The sculptor Robert Chambers is known for wild work and has a sort of fabled reputation in Miami, where he was born and has resided for much of his life. Other than a long list of impressive CV items—a resident at Fabric, work collected by MoMA, now head of FIU’s sculpture department—it’s his stunning sculptures that garner the most attention. Motorcycles, 12-foot obsidian rocks, John Deere tractors, and hurricane debris are just some of the materials Chambers has used. His new show, Iron Oar, at Emerson Dorsch is no less ambitious, but perhaps a little more subtle.

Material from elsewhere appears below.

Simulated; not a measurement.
{"formula": "LaBN2", "space_group": "P-1", "property": "phonon spectrum", "method": {"name": "harmonic phonons by finite displacements in r²SCAN", "program": "The DFT code for the forces and phonopy 4.13 for the interpolation, with our own scripts for the force constants and sums", "known_error": "In our tests of r²SCAN on insulators without moments, the highest optical frequency at Γ, without any longitudinal shift, was typically 1.3% from the measured one (91 crystals) and the entropy at 298 K 1.2% (62), with nine in ten within about 6 and 4%, but one soft polar mode was 30% too low."}, "notes": ["The force constants are from frozen waves at 8 distinct wavevectors, on a superlattice that is at least 13 Å across.", "The LO–TO splitting is from Born charges and ε∞ found by perturbation theory with r²SCAN.", "The optical frequencies at Γ are without the shift of the longitudinal modes.", "The sums over the modes are given whether or not the crystal survives to each temperature, and leave out anharmonicity and thermal expansion.", "An instability between the calculated wavevectors could be missed, as could a weak one to a uniform strain.", "The Debye temperature is that of a Debye spectrum with the same mean frequency, and can lie far from the usual one, which rests on the sound waves.", "The dispersion's lines are in the reciprocal axes of the conventional cell, and run from Γ up to the wave that doubles the primitive cell. A point with * is interpolated, which is least sure for the lowest branches, and can make a real mode imaginary. At ζ = 0 the longitudinal modes have their shift for that direction.", "Wavevectors q are in the reciprocal axes of the conventional cell.", "The remaining notes are on the crystal's structure and ground state.", "The gap in r²SCAN is typically 20 to 30% too narrow, by our tests."], "values": {"has_imaginary_modes": false, "highest_frequency_cm-1": 1276, "optical_frequencies_at_gamma_cm-1": [71, 94, 96, 107, 109, 112, 116, 120, 128, 131, 141, 153, 169, 172, 194, 199, 200, 215, 231, 238, 240, 245, 254, 260, 265, 283, 286, 304, 306, 314, 319, 324, 384, 453, 462, 479, 482, 512, 514, 521, 525, 626, 637, 684, 685, 698, 704, 712, 717, 745, 752, 800, 802, 912, 914, 918, 929, 1036, 1039, 1105, 1105, 1113, 1127, 1131, 1139, 1144, 1148, 1207, 1215], "highest_longitudinal_frequency_at_gamma_cm-1": 1276, "frequencies_at_zone_boundary_cm-1": {"q = (0, 1/2, 0)": [49, 73, 77, 85, 95, 105, 110, 112, 115, 124, 128, 128, 138, 145, 153, 155, 168, 172, 192, 208, 219, 226, 234, 235, 253, 254, 263, 279, 283, 290, 303, 311, 320, 332, 370, 383, 448, 465, 475, 490, 509, 509, 525, 536, 623, 640, 683, 687, 698, 704, 711, 714, 751, 757, 801, 801, 914, 914, 923, 927, 1037, 1040, 1109, 1110, 1123, 1126, 1142, 1143, 1149, 1150, 1216, 1230], "q = (0, 1/2, 1/2)": [52, 67, 82, 96, 101, 101, 109, 113, 120, 125, 130, 136, 141, 145, 149, 152, 167, 184, 206, 207, 222, 228, 229, 240, 254, 270, 270, 277, 284, 286, 295, 301, 330, 336, 344, 350, 457, 458, 473, 474, 518, 522, 534, 549, 638, 646, 675, 678, 700, 704, 712, 715, 750, 753, 797, 799, 912, 912, 915, 920, 1038, 1039, 1110, 1110, 1123, 1137, 1144, 1150, 1172, 1185, 1195, 1202], "q = (1/2, 1/2, 0)": [54, 68, 79, 88, 94, 94, 99, 99, 112, 116, 125, 134, 136, 137, 151, 158, 183, 187, 204, 212, 217, 232, 236, 238, 251, 258, 260, 275, 281, 285, 294, 305, 320, 337, 368, 386, 462, 463, 470, 484, 509, 512, 522, 552, 624, 626, 677, 680, 699, 705, 714, 717, 750, 753, 802, 804, 913, 920, 924, 926, 1036, 1038, 1096, 1108, 1113, 1117, 1141, 1146, 1160, 1166, 1213, 1222], "q = (1/2, 0, 0)": [57, 77, 85, 87, 92, 99, 105, 109, 113, 116, 121, 127, 137, 141, 146, 161, 175, 193, 205, 212, 219, 224, 233, 237, 245, 254, 260, 272, 276, 291, 295, 312, 313, 319, 342, 386, 456, 467, 473, 487, 504, 510, 542, 552, 624, 624, 679, 682, 699, 704, 711, 712, 745, 753, 797, 806, 914, 919, 920, 930, 1037, 1038, 1098, 1112, 1118, 1124, 1142, 1147, 1157, 1170, 1219, 1260], "q = (0, 0, 1/2)": [60, 63, 77, 80, 92, 96, 105, 108, 123, 123, 129, 131, 139, 139, 155, 170, 179, 183, 186, 202, 217, 228, 234, 243, 255, 255, 269, 270, 293, 303, 307, 309, 328, 332, 356, 362, 453, 459, 473, 478, 512, 522, 522, 533, 640, 643, 679, 685, 700, 702, 713, 716, 746, 753, 799, 801, 911, 913, 924, 924, 1039, 1044, 1104, 1108, 1118, 1126, 1147, 1151, 1155, 1185, 1203, 1240], "q = (1/2, 1/2, 1/2)": [65, 67, 88, 89, 102, 104, 108, 114, 117, 119, 131, 131, 137, 152, 163, 166, 174, 181, 200, 208, 226, 227, 234, 240, 246, 249, 266, 274, 291, 292, 301, 304, 317, 332, 357, 363, 459, 464, 467, 474, 511, 518, 534, 540, 636, 640, 673, 677, 701, 705, 713, 716, 749, 751, 798, 803, 913, 914, 922, 932, 1040, 1040, 1095, 1097, 1120, 1135, 1142, 1143, 1176, 1185, 1208, 1212], "q = (1/2, 0, 1/2)": [65, 79, 91, 91, 99, 103, 105, 106, 118, 119, 123, 134, 140, 142, 157, 159, 180, 190, 195, 204, 214, 231, 233, 239, 251, 256, 272, 273, 277, 295, 298, 303, 307, 312, 349, 354, 460, 462, 469, 476, 526, 528, 546, 547, 636, 637, 669, 672, 700, 702, 711, 713, 746, 752, 798, 802, 911, 916, 918, 924, 1037, 1038, 1098, 1101, 1131, 1138, 1142, 1150, 1188, 1194, 1205, 1212]}, "dispersion_cm-1": {"(ζ, 0, 0)": {"ζ = 0": [0, 0, 0, 71, 94, 96, 108, 109, 112, 116, 120, 129, 131, 141, 155, 169, 172, 194, 199, 201, 215, 231, 240, 240, 254, 258, 265, 282, 286, 304, 306, 314, 319, 324, 347, 384, 453, 463, 479, 495, 513, 514, 521, 526, 626, 637, 684, 685, 698, 704, 711, 717, 745, 752, 800, 802, 912, 915, 927, 929, 1037, 1039, 1105, 1113, 1113, 1129, 1139, 1139, 1148, 1192, 1207, 1271], "ζ = 1/4*": [37, 49, 74, 85, 96, 99, 103, 108, 110, 112, 117, 127, 137, 138, 160, 162, 169, 192, 204, 206, 219, 227, 237, 244, 246, 257, 263, 270, 289, 295, 303, 308, 315, 330, 338, 383, 456, 463, 472, 494, 508, 515, 525, 548, 623, 633, 681, 683, 699, 704, 711, 715, 745, 752, 798, 804, 913, 917, 924, 928, 1037, 1039, 1103, 1110, 1115, 1127, 1141, 1142, 1150, 1183, 1213, 1266], "ζ = 1/2": [57, 77, 85, 87, 92, 99, 105, 109, 113, 116, 121, 127, 137, 141, 146, 161, 175, 193, 205, 212, 219, 224, 233, 237, 245, 254, 260, 272, 276, 291, 295, 312, 313, 319, 342, 386, 456, 467, 473, 487, 504, 510, 542, 552, 624, 624, 679, 682, 699, 704, 711, 712, 745, 753, 797, 806, 914, 919, 920, 930, 1037, 1038, 1098, 1112, 1118, 1124, 1142, 1147, 1157, 1170, 1219, 1260]}, "(0, ζ, 0)": {"ζ = 0": [0, 0, 0, 71, 94, 96, 107, 109, 112, 116, 120, 128, 131, 141, 153, 169, 184, 195, 199, 215, 218, 231, 239, 240, 254, 256, 265, 277, 286, 293, 306, 314, 319, 321, 382, 389, 453, 462, 479, 488, 513, 514, 521, 528, 626, 637, 684, 685, 699, 704, 711, 717, 752, 756, 802, 802, 912, 914, 923, 929, 1036, 1039, 1105, 1113, 1113, 1127, 1139, 1139, 1148, 1150, 1207, 1243], "ζ = 1/4*": [38, 47, 64, 85, 93, 96, 106, 110, 114, 117, 123, 126, 133, 141, 154, 166, 174, 190, 194, 216, 219, 224, 238, 241, 252, 257, 266, 276, 280, 292, 305, 312, 319, 330, 377, 386, 450, 464, 477, 489, 510, 513, 522, 532, 624, 639, 683, 687, 698, 704, 712, 715, 751, 757, 801, 802, 913, 914, 923, 928, 1036, 1040, 1107, 1112, 1118, 1128, 1136, 1144, 1148, 1151, 1209, 1239], "ζ = 1/2": [49, 73, 77, 85, 95, 105, 110, 112, 115, 124, 128, 128, 138, 145, 153, 155, 168, 172, 192, 208, 219, 226, 234, 235, 253, 254, 263, 279, 283, 290, 303, 311, 320, 332, 370, 383, 448, 465, 475, 490, 509, 509, 525, 536, 623, 640, 683, 687, 698, 704, 711, 714, 751, 757, 801, 801, 914, 914, 923, 927, 1037, 1040, 1109, 1110, 1123, 1126, 1142, 1143, 1149, 1150, 1216, 1230]}, "(0, 0, ζ)": {"ζ = 0": [0, 0, 0, 71, 95, 96, 107, 109, 112, 116, 120, 131, 132, 141, 153, 169, 173, 194, 199, 202, 215, 231, 240, 240, 254, 258, 265, 282, 286, 298, 306, 314, 319, 324, 368, 384, 453, 473, 479, 484, 513, 514, 521, 526, 626, 637, 684, 685, 698, 704, 711, 717, 746, 752, 800, 802, 912, 914, 926, 929, 1039, 1040, 1105, 1113, 1118, 1127, 1139, 1139, 1148, 1191, 1207, 1244], "ζ = 1/4*": [34, 43, 65, 79, 93, 100, 102, 107, 112, 117, 125, 131, 136, 141, 156, 170, 174, 188, 194, 202, 216, 230, 236, 241, 253, 259, 266, 275, 291, 301, 309, 311, 322, 327, 361, 375, 453, 467, 473, 482, 515, 518, 523, 527, 633, 640, 680, 686, 699, 703, 712, 716, 746, 752, 800, 802, 911, 916, 923, 927, 1039, 1042, 1104, 1109, 1118, 1127, 1143, 1145, 1152, 1189, 1205, 1242], "ζ = 1/2": [60, 63, 77, 80, 92, 96, 105, 108, 123, 123, 129, 131, 139, 139, 155, 170, 179, 183, 186, 202, 217, 228, 234, 243, 255, 255, 269, 270, 293, 303, 307, 309, 328, 332, 356, 362, 453, 459, 473, 478, 512, 522, 522, 533, 640, 643, 679, 685, 700, 702, 713, 716, 746, 753, 799, 801, 911, 913, 924, 924, 1039, 1044, 1104, 1108, 1118, 1126, 1147, 1151, 1155, 1185, 1203, 1240]}}, "density_of_states": {"bin_width_cm-1": 100, "percent_of_modes": [8, 18, 17, 8, 6, 6, 7, 9, 2, 6, 3, 10, 3]}, "mean_frequency_cm-1": 512, "mean_frequency_by_element_cm-1": {"La": 133, "B": 820, "N": 548}, "debye_temperature_of_the_mean_frequency_K": 983, "widest_gap_cm-1": 105, "branch_groups": [{"branches": 36, "range_cm-1": [0, 399], "kinetic_energy_percent": {"La": 50, "N": 43}}, {"branches": 4, "range_cm-1": [447, 498], "kinetic_energy_percent": {"N": 96}}, {"branches": 4, "range_cm-1": [504, 555], "kinetic_energy_percent": {"N": 77, "B": 22}}, {"branches": 2, "range_cm-1": [621, 646], "kinetic_energy_percent": {"N": 70, "B": 30}}, {"branches": 2, "range_cm-1": [669, 688], "kinetic_energy_percent": {"N": 72, "B": 27}}, {"branches": 4, "range_cm-1": [698, 717], "kinetic_energy_percent": {"B": 79, "N": 21}}, {"branches": 2, "range_cm-1": [745, 760], "kinetic_energy_percent": {"B": 60, "N": 40}}, {"branches": 2, "range_cm-1": [797, 806], "kinetic_energy_percent": {"N": 80, "B": 20}}, {"branches": 4, "range_cm-1": [911, 932], "kinetic_energy_percent": {"N": 87, "B": 13}}, {"branches": 2, "range_cm-1": [1036, 1044], "kinetic_energy_percent": {"B": 56, "N": 44}}, {"branches": 10, "range_cm-1": [1094, 1276], "kinetic_energy_percent": {"B": 67, "N": 33}}], "zero_point_energy_meV_per_atom": 95.3, "vibrational_free_energy_meV_per_atom": {"50 K": 95, "100 K": 94, "200 K": 85, "298 K": 71, "600 K": -4, "1000 K": -154}, "vibrational_entropy_J_per_K_mol_atoms": {"50 K": 1.3, "100 K": 4.7, "200 K": 11.3, "298 K": 16.9, "600 K": 30.0, "1000 K": 41.4}, "isochoric_heat_capacity_J_per_K_mol_atoms": {"50 K": 2.9, "100 K": 7.0, "200 K": 12.3, "298 K": 15.7, "600 K": 21.2, "1000 K": 23.4}, "isochoric_specific_heat_at_298_K_J_per_g_K": 0.354, "mean_on_site_force_constant_N_per_m": {"La": 178, "B": 494, "N": 327}, "rms_displacement_along_one_axis_at_298_K_Å": {"La": 0.071, "B": 0.071, "N": 0.082}, "rms_displacement_along_one_axis_at_0_K_Å": {"La": 0.033, "B": 0.051, "N": 0.056}, "rms_displacement_by_axis_at_298_K_Å": {"La": {"a": 0.074, "b": 0.077, "c": 0.067}, "B": {"a": 0.071, "b": 0.079, "c": 0.065}, "N": {"a": 0.081, "b": 0.098, "c": 0.071}}}, "structure": {"cell": {"a": 6.613, "b": 6.929, "c": 7.817, "alpha": 105.95, "beta": 90.6, "gamma": 115.89}, "sites": [["La", "2i", 0.0332, 0.2826, 0.0782], ["La", "2i", 0.0394, 0.2852, 0.5627], ["La", "2i", 0.4436, 0.1629, 0.7979], ["B", "2i", 0.2342, 0.0809, 0.2744], ["B", "2i", 0.3984, 0.7095, 0.8269], ["B", "2i", 0.3987, 0.7215, 0.5143], ["N", "2i", 0.0125, 0.0169, 0.7516], ["N", "2i", 0.2625, 0.5909, 0.3402], ["N", "2i", 0.2665, 0.5548, 0.9212], ["N", "2i", 0.2723, 0.7149, 0.6709], ["N", "2i", 0.3535, 0.1401, 0.4559], ["N", "2i", 0.356, 0.1314, 0.1218]], "relaxed_in": "r²SCAN", "starting_structure": "a measured one from the Crystallography Open Database"}, "ground_state": {"method": "r²SCAN", "program": "dft", "energy_above_hull_meV_per_atom": 0, "magnetic_order": "none"}, "notes_on_the_results": {"notes": ["The zone's boundary is listed only where a wave doubles the cell. The softest mode there has 86% of its kinetic energy on La. La moves furthest.", "The remaining notes are on the crystal's structure and ground state.", "An estimate puts this formula's other structure higher. It rests on a stored DFT result in the DFT code's r²SCAN+rVV10, shifted by a fit to the scale of the DFT code's r²SCAN. Only the shift depends on a structure that a learned potential relaxed."]}, "run_times": {"this_property": ["r²SCAN single point, 334 runs: from 13 s (24 atoms, 4×4×4 k-mesh) to 55 s (48 atoms, 32 k-points) on 16 vCPUs (AMD EPYC), summing to 2.8 h.", "r²SCAN DFPT permittivity and Born charges with their ground state (24 atoms, 48 k-points, further k-points of its own for the field's response): 24 s on 16 vCPUs (AMD EPYC).", "phonopy, phonon spectrum and thermal properties from given force constants (24 atoms): 13 s on 4 vCPUs (AMD EPYC).", "phonopy, phonon density of states from given force constants (24 atoms): 6 s on 4 vCPUs (AMD EPYC).", "phonopy, phonon dispersion from given force constants (24 atoms): 2 s on 4 vCPUs (AMD EPYC).", "Together these used 45 vCPU-hours."]}}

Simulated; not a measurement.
{"film": "amorphous In–Ga–Zn oxide (In:Ga:Zn = 10:1:1)", "defect": "one added H", "method": "Plane-wave PAW DFT in VASP 6.6.1, with the potentials In_d, Ga_d_GW, Zn, O and H, at 450 eV, in a periodic amorphous cell of about 72 metal atoms, made self-consistent at the one k-point (¼, ¼, ¼). Each run begins with a rough one in PBEsol, which in a charged cell gives a BRMIX warning, as it starts from neutral atoms. Every run is a single point at a structure that r²SCAN relaxed in our DFT code, in a cell that a learned potential had quenched. A defect's structure is a minimum from a search about one site. It needn't be the lowest there, nor its charge the stable one. The cell has one defect for about 100 O, and a uniform background cancels any charge. Its O are matched to the perfect film's by the least movement, which also names any vacant site, and a distance from the defect is from the nearest of that site and its H. The O K edge is the absorption of X-rays by one O's 1s electron, in the dipole approximation, as the mean of three polarisations. The cell is made self-consistent, without spin, with a whole 1s electron or half of one taken from that O and from the cell, in the meta-GGA r²SCAN or LAK. With that density held, the empty levels are found at four special k-points. A line's energy is its level, plus the cost in total energy of the whole hole in the same functional, plus one constant for each method, which puts crystalline ZnO's highest peak at 537.6 eV, the median of seven published spectra, which span 1.1 eV. Lines are Gaussians, 1 eV wide at half height, and there are no vibrations or excitations of a second electron. Everything is for 528 to 548 eV. The edge is where the cross-section first reaches 0.25 Mb, the mean energy is weighted by it, and a peak is a maximum that stands out by 3% of the highest. An initial-state shift is the depth of r²SCAN's 1s level with no hole, less the mean in the perfect cell. For that, the levels of the half of the atoms that lie furthest from the defect are aligned with the perfect cell's. The O is the hydroxyl's, or at a vacancy the one within 4 Å whose level the vacancy changes most, up or down. It's compared with the O at the same site of the perfect film. A film's spectrum would be the mean over all its O. In, Ga and Zn count as bonded to O within 2.65, 2.35 and 2.5 Å, and to H within 2.45, 2.2 and 2.25, and H to O within 1.3.", "film's_making": "The film is modelled by 7 cubic, periodic and stoichiometric cells of 177 atoms, with no surface and no hydrogen of their own. A learned potential cooled each from a melt, at 30 K/ps from 1,900 to 700 K, at no pressure. Most compositions were cooled more slowly, but those like this one then tend to crystallise. 1 more of this film's cells was dropped for beginning to crystallise. r²SCAN relaxed the cells to zero pressure, though a cube keeps a shear stress of about 1 GPa, and aged them: it put a vacancy (neutral, and +2) or a proton at each O, or a hydride beside each metal atom, relaxed, undid that and relaxed again, and kept any form that was over 0.04 eV lower with no O–O or metal–metal bond. A wider search can still find lower ones. A sputtered or ALD film isn't made so, and its structure may differ.", "known_errors": "At three sites in r²SCAN with a whole hole, a 3×3×3 mesh in place of the four k-points changed the cross-section by 1% on average, and moved the edge and peaks by at most 0.1 eV, though a faint peak can come or go. No larger cell was tried, and no second code has repeated a spectrum.", "lab_check": "Six measured peaks of crystalline β-Ga₂O₃, In₂O₃ and Mg(OH)₂ were compared with our nearest ones. On the scale that we had fixed beforehand, from the highest peaks of ZnO and MgO, r²SCAN's with a whole hole were 1.0 eV off on average, or 30% of the peaks' spacing, which misses our bar of 15%. That matched different peaks of MgO, so after seeing the spectra we set the scale here on ZnO alone. On it the miss is 0.5 eV (15%) with a whole hole in either functional, which is no fresh test. Half a hole does as well on the oxides, but gives no separate first peak in the hydroxide. The heights weren't checked, and we found no measured spectrum of a film like these or of a defect.", "series": "O K edges: added H atoms in amorphous In–Ga–Zn oxide (In:Ga:Zn = 10:1:1)", "cell": {"name": "cell 2, site 77", "atoms_with_no_defect": "In60 Ga6 Zn6 O105", "side_Å": 13.31, "film's_density_g/cm³": 6.57}, "charge": "+1", "hydrogen_is": "a hydroxyl", "atoms_within_4_Å_of_the_defect_or_described_below,_by_their_numbers_in_this_cell,_xyz_in_Å": "H 177: 0.00 0.00 0.00; O 77: 0.74 0.56 0.38; O 110: -1.19 -1.00 -0.46; Zn 69: 0.80 -0.50 2.23; In 6: 2.00 0.95 -1.37; Ga 65: -0.40 -2.59 -0.06; In 59: -2.54 0.24 0.80; O 98: 0.20 1.05 -2.61; In 12: 0.15 2.73 0.74; O 74: -1.15 -0.19 2.59; In 51: -1.47 -0.22 -2.45; O 92: 0.49 -2.37 1.54; O 163: -1.72 2.18 1.37; O 145: -2.61 1.17 -1.20; O 107: 1.30 3.03 -1.13; O 157: 3.08 -0.87 -1.54; O 169: 3.15 -0.61 1.62; O 136: 0.91 -3.29 -1.15; O 83: 1.78 2.49 2.06; Ga 64: 3.17 1.27 1.67; O 97: -0.12 -1.37 -3.70; O 113: 3.53 1.80 -0.07", "O": "atom 77", "is": "a hydroxyl's O", "neighbours_(and_how_many_O_each_metal_has)": "Zn at 2.13 Å (5 O), In at 2.20 Å (6 O), In at 2.28 Å (5 O); H at 1.003 Å", "from_the_defect_Å": 1.0, "in_the_perfect_film": "Zn at 1.97 Å (4 O), In at 2.13 Å (6 O), Ga at 2.15 Å (5 O), In at 2.21 Å (5 O)", "moved_from_there_Å": 0.46, "initial-state_shift_in_r²SCAN_eV": 0.97, "of_which_the_change_from_the_perfect_film_eV": 1.11, "absorption_in_the_perfect_film": {"cross-section_in_Mb_at_every_0.5_eV_from_528_eV": {"r²SCAN, whole hole": "0.00 0.00 0.00 0.00 0.01 0.03 0.09 0.19 0.36 0.58 0.81 1.00 1.05 0.90 0.62 0.47 0.53 0.67 0.79 0.84 0.83 0.80 0.80 0.70 0.58 0.57 0.61 0.56 0.45 0.34 0.27 0.26 0.26 0.25 0.24 0.27 0.31 0.32 0.34 0.38 0.37", "r²SCAN, half a hole": "0.00 0.00 0.00 0.01 0.03 0.07 0.14 0.24 0.37 0.54 0.75 1.01 1.16 0.97 0.65 0.55 0.63 0.76 0.86 0.95 0.95 0.99 0.98 0.86 0.81 0.85 0.86 0.75 0.56 0.41 0.35 0.34 0.31 0.28 0.30 0.33 0.34 0.37 0.41 0.42 0.40", "LAK, whole hole": "0.00 0.00 0.00 0.00 0.01 0.04 0.10 0.20 0.38 0.60 0.81 0.98 1.00 0.86 0.61 0.47 0.52 0.65 0.75 0.79 0.79 0.76 0.76 0.68 0.57 0.56 0.57 0.54 0.45 0.35 0.27 0.26 0.26 0.25 0.25 0.27 0.30 0.32 0.34 0.37 0.36"}, "peaks_in_eV_(and_Mb)": {"r²SCAN, whole hole": "533.9 (1.06), 537.6 (0.84), 541.0 (0.61)", "r²SCAN, half a hole": "534.0 (1.16), 538.7 (1.00), 540.8 (0.87)", "LAK, whole hole": "533.8 (1.01), 537.8 (0.80)"}, "edge_eV": {"r²SCAN, whole hole": 531.7, "r²SCAN, half a hole": 531.55, "LAK, whole hole": 531.65}, "mean_energy_eV": {"r²SCAN, whole hole": 538.32, "r²SCAN, half a hole": 538.53, "LAK, whole hole": 538.31}}, "absorption_with_the_defect": {"cross-section_in_Mb_at_every_0.5_eV_from_528_eV": {"r²SCAN, whole hole": "0.00 0.00 0.00 0.00 0.00 0.00 0.00 0.00 0.02 0.06 0.15 0.31 0.54 0.75 0.89 0.88 0.72 0.56 0.53 0.71 1.02 1.34 1.51 1.34 1.08 1.01 0.92 0.78 0.63 0.50 0.38 0.32 0.28 0.24 0.24 0.27 0.27 0.25 0.25 0.28 0.30", "r²SCAN, half a hole": "0.00 0.00 0.00 0.00 0.00 0.00 0.01 0.02 0.05 0.10 0.19 0.32 0.49 0.69 0.86 0.88 0.67 0.45 0.44 0.57 0.75 0.93 1.11 1.27 1.30 1.23 1.22 1.40 1.39 1.01 0.68 0.51 0.37 0.34 0.36 0.33 0.31 0.31 0.33 0.34 0.34", "LAK, whole hole": "0.00 0.00 0.00 0.00 0.00 0.00 0.00 0.00 0.02 0.05 0.13 0.28 0.50 0.73 0.88 0.90 0.76 0.58 0.51 0.66 0.98 1.30 1.47 1.33 1.06 0.98 0.92 0.77 0.62 0.50 0.39 0.32 0.30 0.25 0.23 0.26 0.27 0.25 0.25 0.27 0.29"}, "peaks_in_eV_(and_Mb)": {"r²SCAN, whole hole": "535.2 (0.91), 539.0 (1.51)", "r²SCAN, half a hole": "535.3 (0.90), 539.9 (1.30), 541.7 (1.45)", "LAK, whole hole": "535.3 (0.92), 539.0 (1.47)"}, "edge_eV": {"r²SCAN, whole hole": 533.34, "r²SCAN, half a hole": 533.26, "LAK, whole hole": 533.42}, "mean_energy_eV": {"r²SCAN, whole hole": 539.31, "r²SCAN, half a hole": 539.93, "LAK, whole hole": 539.33}}, "change_from_the_perfect_film_eV": {"edge": {"r²SCAN, whole hole": 1.64, "r²SCAN, half a hole": 1.71, "LAK, whole hole": 1.76}, "mean energy": {"r²SCAN, whole hole": 0.99, "r²SCAN, half a hole": 1.4, "LAK, whole hole": 1.03}}, "run_times": ["r²SCAN ground state, with core levels and field gradients, in VASP, 2 runs (177 to 178 atoms): 630 to 857 s each on 16 vCPUs (AMD EPYC, Intel Xeon).", "r²SCAN single point with a core hole, and its absorption at that density, in VASP, 2 runs (177 to 178 atoms): 1,637 to 2,207 s each on 16 vCPUs (AMD EPYC, Intel Xeon).", "r²SCAN single point with half a core hole, and its absorption at that density, in VASP, 2 runs (177 to 178 atoms): 2,194 to 2,763 s each on 16 vCPUs (AMD EPYC, Intel Xeon).", "LAK single point with a core hole, and its absorption at that density, in VASP, 2 runs (177 to 178 atoms): 2,283 to 3,341 s each on 16 vCPUs (Intel Xeon).", "LAK ground state, with core levels and field gradients, in VASP, 2 runs (177 to 178 atoms): 697 to 1,003 s each on 16 vCPUs (Intel Xeon)."]}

Subtle, however, may not be the word for a salvaged battleship buoy: a giant metal ball that rolls seemingly precariously across a track on the gallery floor. Chambers, you see, is not your average figurative sculptor. An engineering mind is what enables the work, and in the metal ball (which visitors are allowed to push) are many, many oiled BBs, which help lower its center of gravity and allow it to stay course. Despite the piece’s heft, it is calm, serene, like the other works on display.

One such work is the small-scale recreation of a public installation that never got realized. Originally intended at 200 feet tall and 100 wide, Ryoanji Sky Mural, seen above, was meant to recreate the delicate geometric arrangement of the much-studied rock garden of the Ryoan-ji Zen temple in Kyoto, Japan. It does the same at this exhibition, but at about a tenth of the original vision. Other works sit throughout the gallery, which were made in the foundry of the university he works at, and have a similar sort of voluminous tranquility.

To use a dorky science metaphor: a centripetal force in Chambers’ practice is a dedication to physics and material knowledge, how things work and the laws that govern this work. But the centrifugal force for the art is playfulness, a sense of mischief. Having grown up with a mom who was a painter and sculptor and a dad who was a cellular and molecular physiologist, it’s perhaps easy to attribute where he got his skill. Less easy is knowing how he can balance two massive callings and make something fun out of it.